● **Directions**
Please answer these from the comments on electronic voting:
(a) What does generating the keys on the card require the card to have?
(b) What year is given for the Independent Report on E-voting in Estonia?
(c) Which kind of voting is named as one of the methods that allow votes to be bought and sold?

● **Page text**
In fact the root cause of the flaw is in the attempt to make the keys inaccessible to any single entity by generating them on the card. This needs the card to have circuitry and software to generate RSA primes and some reliable source of entropy, both of which are somewhat non-trivial problems (as in easy to subtly screw up) in the smartcard environment.
Everyone told them you can't have secure electronic voting.
And yet, they do have it ;)
Not according to experts in electronic voting system security.
Could you provide sources for your claims?
source please. So far I've only seen "experts" hack some old 20 US voting stations that are a joke in comparison.
Independent Report on E-voting in Estonia https://estoniaevoting.org/press-release/ This is from 2014.
There are too many concepts covered by the term e-voting.

I'm sure the OP wasn't claiming the concept discussed in your link is a universally accepted as secure. That's because someone who thinks any voting method that allows a votes to be bought and sold is of course in a state of sin. Internet voting is one of those methods.

● **Source material**
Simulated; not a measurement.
{"formula": "NaBS2", "space_group": "R-3c", "property": "point defect", "of": {"defect": "Si on B's site"}, "method": {"name": "DD-RSH-CAM supercell at one k-point, with the atoms held where r²SCAN left them after a search in PBEsol, and corrected for its size", "program": "VASP 6.6.1, with our DFT code for the band gap and the permittivities, and pydefect 0.10.1 for the correction", "known_error": "Seventeen donors' levels were 0.19 eV from measured ones on average, but the six deeper than 0.1 eV were 0.4 off and the worst 1.7."}, "notes": ["Charges from +1 to −1 were calculated, in a supercell of 48 atoms whose images lie 10.0 Å apart. There, at one mean-value k-point, away from Γ, VASP relaxed eleven defect structures with PBEsol, and then, with r²SCAN, the best at each charge that the defect held. A relaxation stops, often at its first step in the second functional, once it is predicted to gain under 4 meV more in the first or 8 meV in the second, and that gain is counted. One that runs out of steps may have up to 50 meV left. The size correction (after Kumagai and Oba) uses a static permittivity of 7.4 to 9.5 by axis.", "Only the nearest neighbours are listed, so longer bonds may be left out.", "The remaining notes are on the crystal's structure and ground state.", "The gap in r²SCAN is typically 20 to 30% too narrow, by our tests."], "values": {"host_band_gap_eV": 4.64, "stable_charges": [1, 0, -1], "transition_levels": [{"charges": "+1/0", "above_valence_band_eV": 2.55, "below_conduction_band_eV": 2.09}, {"charges": "0/-1", "above_valence_band_eV": 2.8, "below_conduction_band_eV": 1.85}]}, "structure": {"cell": {"a": 15.09, "c": 7.475}, "sites": [["Na", "18e", 0.4624, 0, 0.25], ["B", "18e", 0.1182, 0, 0.25], ["S", "18e", 0.2354, 0, 0.25], ["S", "18e", 0.8764, 0, 0.25]], "relaxed_in": "r²SCAN", "starting_structure": "a measured one from the Crystallography Open Database"}, "ground_state": {"method": "r²SCAN", "program": "our DFT code", "energy_above_hull_meV_per_atom": 3, "magnetic_order": "none"}, "notes_on_the_results": {"notes": ["VASP then ran DD-RSH-CAM on three of the defect's structures and on the perfect cell, with the atoms held. Those are the states that were stable in r²SCAN or might become so, and the hybrid hasn't tested any other charge. The valence-band top is the perfect cell's highest level, moved by r²SCAN's step from its k-point to the true top, and the gap of 4.6 eV is DD-RSH-CAM's by our DFT code. DD-RSH-CAM's share of exact exchange falls from 100% at short range to 26% at long range, which is the inverse of the crystal's electronic permittivity, and is half way between at 0.4 Å.", "As the Fermi level rises through the gap, the defect's charge goes from +1 to 0, then −1. (+1/0) lies 2.55 eV above the valence-band top and 2.09 eV below the conduction-band bottom. (0/−1) lies 2.80 eV above the valence-band top and 1.85 eV below the conduction-band bottom.", "Counting from the valence-band top, the study from r²SCAN's energies, in HSE06's gap of 3.5 eV, has (+1/0) at 1.86 eV; (0/−1) at 2.20 eV. That puts (+1/0) 1.64 eV and (0/−1) 1.30 eV below HSE06's conduction-band bottom.", "At a charge of +1, it has 4 S at 2.01 to 2.37 Å, where B had 3 S at 1.77 to 1.83 Å, and lies 0.7 Å off the site, and one S atom has moved 0.7 Å towards the defect's site. At a charge of 0, with one unpaired electron and 50% of the atoms' spin on one Si, it has 3 S at 2.04 to 2.14 Å, where B had 3 S at 1.77 to 1.83 Å, and lies 0.5 Å off the site. At a charge of −1, it has 3 S at 2.16 to 2.26 Å, where B had 3 S at 1.77 to 1.83 Å, and lies 0.8 Å off the site."]}, "run_times": {"this_property": ["Our DFT code, r²SCAN DFPT permittivity and Born charges with their ground state (24 atoms, 32 k-points, further k-points of its own for the field's response): 36 s on 16 vCPUs (AMD EPYC).", "Our DFT code, RPA@r²SCAN dielectric matrix at one q-point with its ground state (24 atoms, 2 k-points, 2,050 empty bands, 150 eV screening cutoff): 2.4 min on 16 vCPUs (Intel Xeon).", "Our DFT code, DD-RSH-CAM single point (24 atoms, 3×3×3 k-mesh): 2.1 min on 16 vCPUs (Intel Xeon).", "Our DFT code, DD-RSH-CAM's screened stand-in single point with band energies (24 atoms, 3×3×3 k-mesh, bands at 2 k-points): 94 s on 16 vCPUs (Intel Xeon).", "Our DFT code, r²SCAN single point (24 atoms, 3×3×3 k-mesh): 10 s on 4 vCPUs (Intel Xeon).", "Our DFT code, HSE06 single point with band energies (24 atoms, 3×3×3 k-mesh, bands at 2 k-points): 94 s on 16 vCPUs (Intel Xeon).", "Our DFT code, r²SCAN single point with band energies (24 atoms, 54 k-points, bands at 4 k-points): 15 s on 4 vCPUs (Intel Xeon).", "Our DFT code, r²SCAN DFPT Γ-point phonons, permittivity and Born charges with their ground state (24 atoms, 32 k-points, further k-points of its own for the field's response): 1.8 min on 16 vCPUs (Intel Xeon).", "pydefect, finite-size charge corrections, 12 runs: 3 to 6 s each on 4 vCPUs (AMD EPYC), summing to 40 s.", "Its runs, timed or not, include those on the perfect crystal, and the semilocal search for the defect's structures."]}}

● **Exercise response**
(a) Circuitry and software to generate RSA primes, and some reliable source of entropy.
(b) 2014.
(c) Internet voting.